The Democratic governor said he took the action as a matter of fairness for college athletes. It will spare Kentucky’s colleges from being at a competitive disadvantage with rivals in other states that will have laws enabling athletes to profit off their name, image or likeness, he said.

“This is important to our student-athletes, who for decades, others – whether it’s companies or institutions – have profited on,” Beshear told reporters. “These athletes deserve to be a part of that.”

Beshear said his executive order takes effect July 1, when similar legislation passed in several other states will become law. His office said he was the first governor to make the change by executive order.

The governor’s action won praise from the University of Kentucky and the University of Louisville. UK plays in the Southeastern Conference and UofL competes in the Atlantic Coast Conference.

“Bringing the state of Kentucky into competitive balance with other states across the country and, more specifically, the Atlantic Coast Conference is critical,” Vince Tyra, U of L’s vice president for intercollegiate athletics, said in a release issued by the governor’s office.

UK athletics director Mitch Barnhart said the governor’s action “provides us the flexibility we need at this time to further develop policies around name, image and likeness.”

“We are appreciative of that support, as it is a bridge until such time as state and/or federal laws are enacted,” Barnhart said in the same release from Beshear’s office. “The landscape of college sports is now in the midst of dramatic and historic change – perhaps the biggest set of shifts and changes since scholarships were first awarded decades ago.”

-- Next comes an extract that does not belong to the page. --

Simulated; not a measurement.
{"formula": "K5TlF6", "space_group": "C2/m", "property": "effective masses", "method": {"name": "r²SCAN without spin–orbit coupling or phonons, as the bare bands' conductivity masses, averaged over each edge's carriers at 300 K", "program": "The DFT code and BoltzTraP2 26.3.1"}, "notes": ["A carrier's mass is the harmonic mean over directions.", "The distance to the next band is the least at one k-point, among the states within 0.1 eV of the edge.", "Spin–orbit coupling on its heavy atoms can change the masses markedly.", "Coordinates of k are in the reciprocal axes of the conventional cell.", "The remaining notes are on the crystal's structure and ground state.", "Without spin–orbit coupling, the gap in r²SCAN of a halide of Tl or Pb is typically about 10% too narrow.", "With spin–orbit coupling a gap in r²SCAN is usually too narrow, so it needn't be nearer the real one than the gap without."], "caution": "Some of these results are doubtful; see the notes after them.", "structure": {"cell": {"a": 6.57, "b": 11.376, "c": 6.569, "beta": 109.5}, "sites": [["K", "2a", 0, 0, 0], ["K", "4g", 0, 0.3349, 0], ["K", "4h", 0, 0.1669, 0.5], ["Tl", "2d", 0, 0.5, 0.5], ["F", "4i", 0.2431, 0, 0.7545], ["F", "8j", 0.2442, 0.1708, 0.2453]], "relaxed_in": "r²SCAN", "starting_structure": "a calculated one from the Alexandria database"}, "values": {"electron_mass_mₑ": 1.1, "electron_masses_by_direction_mₑ": {"at 6° from the normal to the ab plane": 0.88, "at 6° from a": 1.2, "along b": 1.2}, "electron_density_of_states_mass_mₑ": 1.1, "effective_density_of_conduction_states_at_300_K_per_cm3": 2.7e+19, "conduction_bottom_at": "zone-boundary point k = (0, 0, 0.5)", "distance_to_the_next_conduction_band_eV": 0.57, "hole_mass_mₑ": 9.5, "hole_masses_by_direction_mₑ": {"at 3° from [10−1]": 5.5, "along b": 14, "at 3° from [101]": 16}, "hole_density_of_states_mass_mₑ": 13, "effective_density_of_valence_states_at_300_K_per_cm3": 1.2e+21, "valence_top_at": "near k = (0.58, 0, 0.15)", "distance_to_the_next_valence_band_eV": 1.5}, "ground_state": {"method": "r²SCAN", "program": "dft", "energy_above_hull_meV_per_atom": 9, "magnetic_order": "none"}, "notes_on_the_results": {"on_the_method": {"known_error": "We have no test on bands as narrow as its holes', whose masses depend strongly on the functional, and whose real carriers often hop as small polarons."}}, "run_times": {"this_property": ["r²SCAN single point with band energies, 5 runs (12 atoms, 36 k-points): from 5 s (bands at 77 k-points) to 10 s (bands at 320 k-points) on 16 vCPUs (AMD EPYC), summing to 35 s.", "r²SCAN single point with band energies (12 atoms, 36 k-points, bands at 1 k-point): 11 s on 4 vCPUs (Intel Xeon).", "BoltzTraP2, band interpolation and Boltzmann transport (12 atoms, 3 bands, 446 irreducible k-points): 5 s on 4 vCPUs (AMD EPYC).", "Together these used 10 vCPU-minutes."]}}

In Alabama, Florida, Georgia, Mississippi, New Mexico and Texas, laws go into effect July 1 that make it impermissible for the NCAA and members schools to prevent athletes from being paid by third parties for things like sponsorship deals, online endorsements and personal appearances.

The NCAA had hoped for a national law from Congress that has not come, and its own rule-making has been bogged down for months. College sports leaders are instead moving toward the type of patchwork regulation they have been warning against for months.